This post is mostly for Andrei. "Fighting Bit Rot with Types (Experience
Report: Scala Collections)" by M. Odersky, A. Moors, found in Lambda the
Ultimate blog:
http://lampwww.epfl.ch/~odersky/papers/fsttcs2009.pdf
Few quotations:
Page 431:
>For example, class List[+T] introduces the type constructor List, whose type
>parameter is covariant. This means that List[A] is a subtype of List[B] iff A
>is a subtype of B. With a contravariant type parameter, this is inverted, so
>that class OutputChannel[-T] entails that OutputChannel[A] is a subtype of
>OutputChannel[B] iff A is a supertype of B. Without an explicit variance
>annotation, type arguments must be equal for the constructed types to be
>comparable.<
Page 432:
>and c.map(f) produces a new collection with the same size as c, where each
>element is the result of applying f to the corresponding element of c. These
>operations are defined uniformly for all collections. When they return a
>collection result, it is usually of the same class as the collection on which
>the operation was applied. For instance if xs is a list then xs map (_ + 1)

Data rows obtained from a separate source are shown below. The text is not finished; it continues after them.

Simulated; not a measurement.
{"formula": "Mg0.492Ca0.508S", "space_group": "Fm-3m", "property": "random alloy", "of": {"alloy": "Mg1-xCaxS", "x": 0.508}, "method": {"name": "r²SCAN on a special quasirandom cell of 130 atoms, at 0 K and without the entropy of mixing; the gap is HSE06's without spin–orbit coupling, self-consistent on one k-point, plus what a dense mesh adds in the end members, and with degenerate band edges averaged", "program": "The DFT code, and icet 4.0 for the arrangement", "known_error": "In our tests on 150 semiconductors to which it gave 1 to 4 eV, HSE06 missed the measured gap by 0.3 eV on average, and was up to about 1 eV too narrow in ionic ones; in 15 alloys, mostly of tetrahedral semiconductors, its bowing was 0.2 eV off on average."}, "notes": ["The gap with spin–orbit coupling is HSE06's, less the 0.03 eV that the coupling takes from the end members' gaps in r²SCAN, in proportion.", "The distances are means over each shared site's 6 nearest atoms.", "The formation energy is relative to hcp Mg, fcc Ca and orthorhombic S₈."], "caution": "Some of these results are doubtful; see the notes after them.", "structure": {"cell": {"a": 5.467}, "sites": [[{"Mg": 0.492, "Ca": 0.508}, "4a", 0, 0, 0], ["S", "4b", 0.5, 0.5, 0.5]], "relaxed_in": "r²SCAN", "starting_structure": "one between the relaxed MgS and CaS, both begun in the structure of MgS, which is a measured one from the Crystallography Open Database"}, "values": {"band_gap_eV": 3.83, "band_gap_with_spin_orbit_eV": 3.8, "gap_type": "indirect", "valence_top_at": "Γ", "conduction_bottom_at": "X", "bowing_at_this_x_eV": -0.91, "end_members_gaps_in_this_structure_eV": {"MgS": 3.8, "CaS": 3.41}, "mixing_energy_meV_per_atom": 42.8, "interaction_parameter_eV_per_shared_site": 0.343, "formation_energy_eV_per_atom": -2.032, "density_g_per_cm3": 2.62, "volume_Å3_per_atom": 20.42, "volume_above_vegards_law_percent": 0.7, "mean_nearest_neighbour_distances_Å": {"Mg–S": 2.68, "Ca–S": 2.79}}, "ground_state": {"method": "r²SCAN", "program": "dft", "energy_above_hull_meV_per_atom": 43}, "notes_on_the_results": {"notes": ["The gap lies 0.2 eV above the line between the end members', and may be too wide by about as much, since so small a cell lacks the larger clusters that would narrow it. The bowing is in the same doubt.", "The structure is the supercell's average, in MgS's symmetry, and the atoms lie up to 0.21 Å from its sites. A learned potential took the relaxation's first steps, and DFT finished it."]}, "run_times": {"this_property": ["r²SCAN single point, 2 runs (2 atoms): 4 s (6×6×6 k-mesh, spin-polarised) and 5 s (1,024 k-points) on 4 vCPUs (Intel Xeon).", "r²SCAN relaxation (2 atoms, 6×6×6 k-mesh, 4 steps): 3 s on 4 vCPUs (Intel Xeon).", "r²SCAN single point with band energies, 3 runs (2 atoms, 6×6×6 k-mesh): from 3 s (bands at 18 k-points) to 4 s (bands at 68 k-points) on 4 vCPUs (Intel Xeon), summing to 10 s.", "The learned potential PET-MAD, first guess at the structure, which DFT may not use (2 atoms): 12 s on 4 vCPUs (Intel Xeon).", "r²SCAN single point, 4 runs (2 atoms): from 4 s (9×9×9 k-mesh) to 7 s (520 k-points) on 4 vCPUs (AMD EPYC), summing to 22 s.", "r²SCAN relaxation (2 atoms, 6×6×6 k-mesh, 4 steps): 6 s on 4 vCPUs (AMD EPYC).", "r²SCAN relaxation (130 atoms, 2×2×2 k-mesh, 4 steps): 2.1 min on 16 vCPUs (AMD EPYC).", "r²SCAN single point with band energies, 4 runs (2 atoms): from 4 s (6×6×6 k-mesh, bands at 5 k-points) to 6 s (6×6×6 k-mesh, bands at 52 k-points) on 4 vCPUs (AMD EPYC), summing to 18 s.", "r²SCAN single point with band energies (130 atoms, 1 k-point, bands at 4 k-points): 39 s on 16 vCPUs (AMD EPYC).", "The learned potential PET-MAD, relaxations of the shaken end members, with the choice of their supercell (130 atoms): 50 s on 4 vCPUs (AMD EPYC).", "HSE06 single point with band energies, 4 runs (2 atoms, bands at 2 k-points): from 5 s (5×5×5 k-mesh) to 8 s (65 k-points) on 16 vCPUs (AMD EPYC), summing to 24 s.", "icet and the learned potential PET-MAD, search for a special quasirandom structure, and its relaxation to start DFT from (130 atoms): 72 s on 4 vCPUs (AMD EPYC).", "r²SCAN+SOC single point with band energies, 2 runs (2 atoms, 65 k-points, bands at 2 k-points): 5 to 8 s each on 4 vCPUs (AMD EPYC).", "HSE06 single point with unfolded bands (130 atoms, 1 k-point, bands at 2 k-points): 18 min on 32 vCPUs (AMD EPYC).", "Together these used 11 vCPU-hours.", "Its runs, timed or not, include those on its pure end members."]}}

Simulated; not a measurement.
{"formula": "Tl5FeBr8", "space_group": "I-4", "property": "magnetic ordering temperature, exchange couplings and magnons", "method": {"name": "r²SCAN+U+rVV10 (U = 2.5 eV on Fe) fit to collinear orders' energies, with a classical Monte Carlo", "program": "The DFT code and UppASD 6.0.2", "known_error": "On oxides and fluorides with a U it was mostly too low, and came within a quarter of the measured ordering temperature for 7 of 9 in our first test but only 1 of 11 in a second, where it gave 0.1 to 2 times the measured one, and it was far too high for a ferromagnetic iodide."}, "notes": ["The couplings are from the energies of collinear orders, with the relaxed crystal held. 6 runs were made, in cells of up to 28 atoms. The k-meshes have 16 to 18 points.", "The Curie–Weiss temperature is much rougher than an ordering temperature, and can have the wrong sign where couplings compete.", "A coupling's neighbours are the number of such pairs that an atom of its first site has, on average.", "With the same couplings, quantum spins S would have mean-field and Curie–Weiss temperatures (S + 1)/S times as large as these classical ones.", "With a U the couplings and magnons may still be too strong. Classical spins order too low, which can hide that in the temperature.", "The values leave out spin–orbit coupling.", "The remaining notes are on the crystal's structure and ground state.", "In our tests on five chlorides and bromides, the gap in r²SCAN with a U was up to 1.5 eV too narrow.", "r²SCAN+U+rVV10 can choose the wrong magnetic order, or give one to a crystal that really has none."], "caution": "Some of these results are doubtful; see the notes after them.", "structure": {"cell": {"a": 11.368, "c": 8.699}, "sites": [["Tl", "2a", 0, 0, 0], ["Tl", "8g", 0.2296, 0.2509, 0.8708], ["Fe", "2c", 0, 0.5, 0.25], ["Br", "8g", 0.0283, 0.6783, 0.3865], ["Br", "8g", 0.0403, 0.7477, 0.8586]], "relaxed_in": "r²SCAN+U+rVV10 (U = 2.5 eV on Fe)", "starting_structure": "a calculated one from the Alexandria database"}, "values": {"neel_temperature_K": 18, "mean_field_temperature_K": 23, "curie_weiss_temperature_K": -23, "model_keeps_the_order": true, "magnon_bandwidth_meV": 2.4, "mean_spins_with_what_they_induce_μB": {"Fe": 5.0}, "chief_couplings": [{"pair": "Fe–Fe", "distance_Å": 9.14, "neighbours": 8, "spins": "opposed", "J_meV": -0.75}]}, "ground_state": {"method": "r²SCAN+U+rVV10", "program": "dft", "energy_above_hull_meV_per_atom": 141, "magnetic_order": "antiferromagnetic"}, "notes_on_the_results": {"notes": ["They are fitted to E = −Σ J e·e over pairs of unit vectors, so a positive J favours parallel spins. There are 2 couplings, out to 9.1 Å, which take in those of longer bonds. Of the couplings, 1 is too small to tell from none, and taken as none. The fit misses the energies by 0.14 meV per spin, where those energies span 6.1 meV per spin. So large a misfit could hide weak couplings that matter, so the results are rough.", "All of one atom's couplings add up to: Fe +6.03 meV. In such a sum each counts as positive where it favours this order. In the model, parallel spins lie 6.0 meV per spin above this order, with the structure held.", "In the model this order is stable against every small turn, so no spiral, canting or other order lies lower.", "The order's stiffness depends on distant couplings, which stand in for all longer ones, so the Monte Carlo's figure is rough.", "The magnons are from linear spin-wave theory without anisotropy, and long waves travel at 2.1 km/s in the fastest direction and 1.6 in the slowest. But the long waves depend too much on distant couplings for that to be given as a value."]}, "run_times": {"this_property": ["r²SCAN+U+rVV10 single point, 6 runs (28 atoms, spin-polarised): from 20 s (16 k-points) to 42 s (18 k-points) on 16 vCPUs (Intel Xeon), summing to 3.1 min.", "UppASD, classical Heisenberg Monte Carlo temperature scan with the model's ground state and spin waves (2 spins and 8 couplings per cell, supercells of some thousands of spins): 16 s on 16 vCPUs (AMD EPYC).", "Together these used 53 vCPU-minutes."]}}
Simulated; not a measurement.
{"formula": "MgAgSn", "space_group": "I4/mmm", "property": "optical response and colour of a metal", "method": {"name": "r²SCAN", "program": "dft", "known_error": "In our tests on 21 metals, its reflectance near 633 nm missed the measured one by 4 percentage points in the median, but by 19 to 28 in copper, TiN and AuAl₂, and in an earlier test by 38 in VN."}, "notes": ["The spectrum is that of independent particles, without local fields or spin–orbit coupling. The free electrons' damping isn't calculated, but taken as 0.1 eV. The transitions between bands are smeared by 0.1 eV, and their lifetimes, which would smooth peaks and dips, are left out.", "A reflectance is a flat surface's at normal incidence, and the colour is that of its mirror reflection in daylight. They and ε are means over polarisations. The film is free-standing and has that mean ε, and the sunlight is AM1.5G. The sphere is far smaller than the wavelength, and a value for a range is a mean over photon energy. The dip is the lowest clear local minimum from 390 to 750 nm, and its place is only rough.", "r²SCAN puts the filled d bands of Ag too high, so any transitions from them begin too low, in a true metal by some tenths of an eV.", "The lowest plasmon is taken as the first energy at which ε₁ rises through zero with an ε₂ under 2, or under 5 if that zero is sharp. The strongest peak of energy loss can lie far higher. Over 8 eV ε₁ often grazes zero, so the plasmon can be many eV wide, and another zero could have counted. Its energy hasn't been tested against measurement."], "values": {"unscreened_plasma_energy_of_free_electrons_eV": 7.88, "least_unscreened_plasma_energy_over_polarisations_eV": 7.14, "polarisation_of_plasmon_and_onset": "across c", "lowest_plasmon_eV": 11.02, "interband_onset_eV": null, "reflectance_percent": {"450 nm": 81, "550 nm": 85, "633 nm": 87, "650 nm": 87}, "permittivity_at_633_nm": {"ε1": -26, "ε2": 11}, "dip_in_reflectance": {"wavelength_nm": 490, "reflectance_percent": 74}, "interband_ε2": {"0.5 eV": 133, "0.75 eV": 75, "1 eV": 35, "1.25 eV": 23, "1.5 eV": 16, "2 eV": 9.0, "3 eV": 4.2, "5 eV": 3.2}, "plasmonic_quality_−ε1/ε2_at_633_nm": 2.4, "colour_CIELAB": {"L*": 93, "a*": 3, "b*": 3, "C*": 5}, "sunlight_absorbed_by_an_opaque_piece_percent": 14, "daylight_through_a_10_nm_film_percent": 30, "width_of_hyperbolic_range_eV": 0.0, "absorption_of_a_small_sphere_in_water_um2_per_um3": {"400 to 700 nm": 12, "700 to 1350 nm": 1.3}, "mean_interband_ε2_from_800_to_2500_nm": 50}, "structure": {"cell": {"a": 3.281, "c": 24.167}, "sites": [["Mg", "4e", 0, 0, 0.1487], ["Ag", "4e", 0, 0, 0.284], ["Sn", "4e", 0, 0, 0.4375]], "relaxed_in": "r²SCAN", "starting_structure": "a calculated one from the Alexandria database"}, "ground_state": {"method": "r²SCAN", "program": "dft", "energy_above_hull_meV_per_atom": 81, "magnetic_order": "none"}, "notes_on_the_results": {"notes": ["The free electrons' plasma energy is 7.88 eV (8.2 across c and 7.1 along c). The plasmon is given for light polarised across c, where the crystal conducts best. With the transitions between bands, the lowest plasmon lies at 11.02 eV, where that polarisation's ε₁ rises through zero and ε₂, with the free electrons' part, is 0.73.", "Up to 8 eV, the mean ε₂ of the transitions between bands has local peaks of 10 at 2.5 eV and 6.1 at 3.6 eV. For light polarised across c, the ε₂ of the transitions between bands is already over 1 at 0.3 eV, the lowest energy that is looked at, so no onset is given. A clear window, in which it stays under 1 just above the plasmon, is looked for only where the plasmon lies under 5 eV.", "At 633 nm, depending on the polarisation, it reflects 89% across c and 84% along c, a contrast of 4 points by the unrounded values.", "The absorption of a small sphere of it in water has no strong, clear peak between 0.5 and 5 eV, but rises to 157 μm² per μm³ by 5 eV. The sphere's plasmon needs ε₁ near −3.5 and a small ε₂.", "The remaining notes are on the crystal's structure and ground state.", "The crystal lies 81 meV per atom above another structure of this formula, one built by analogy with a form of MgAuSn, in space group F-43m."]}, "run_times": {"this_property": ["r²SCAN single point with independent-particle optics (6 atoms, 484 k-points, 242-point k-mesh for the optics, 83 bands, k·p interpolation between the k-points): 48 s on 4 vCPUs (Intel Xeon)."]}}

>would yield another list, but if xs was an array, the same call would again
>yield an array<
So a map on an array returns an array, and a map on a list returns a list. This
is nice. But there are corner cases:
scala> BitSet(1,2,3) map (_.toString+"!")
res1: scala.collection.immutable.Set[java.lang.String] = Set(1!, 2!,
3!)
Because the result type of toString is String and not Int, the result of the
map cannot be
a BitSet. Instead a general Set[String] is returned.
Another two cases (page 437):
scala> Map("a" -> 1, "b" -> 2) map { case (x, y) ) (y, x) }
res2: scala.collection.immutable.Map[Int,java.lang.String] = Map(1 -> a, 2 -> b)
scala> Map("a" -> 1, "b" -> 2) map { case (x, y) ) y }
res3: scala.collection.immutable.Iterable[Int] = List(1, 2)
The first function swaps two arguments of a key/value pair. The result of
mapping this function is again a map, but now going in the other direction. In
fact, the original yields the inverse of the original map, provided it is
invertible. The second function, however, maps the key/value pair to an
integer, namely its value component. In that case, we cannot form a Map from
the results, but we can still form an Iterable, which is the base trait of Map.
Then the paper starts talking about Implicits.
There is enough food for Andrei, the paper is nice.
Bye,
bearophile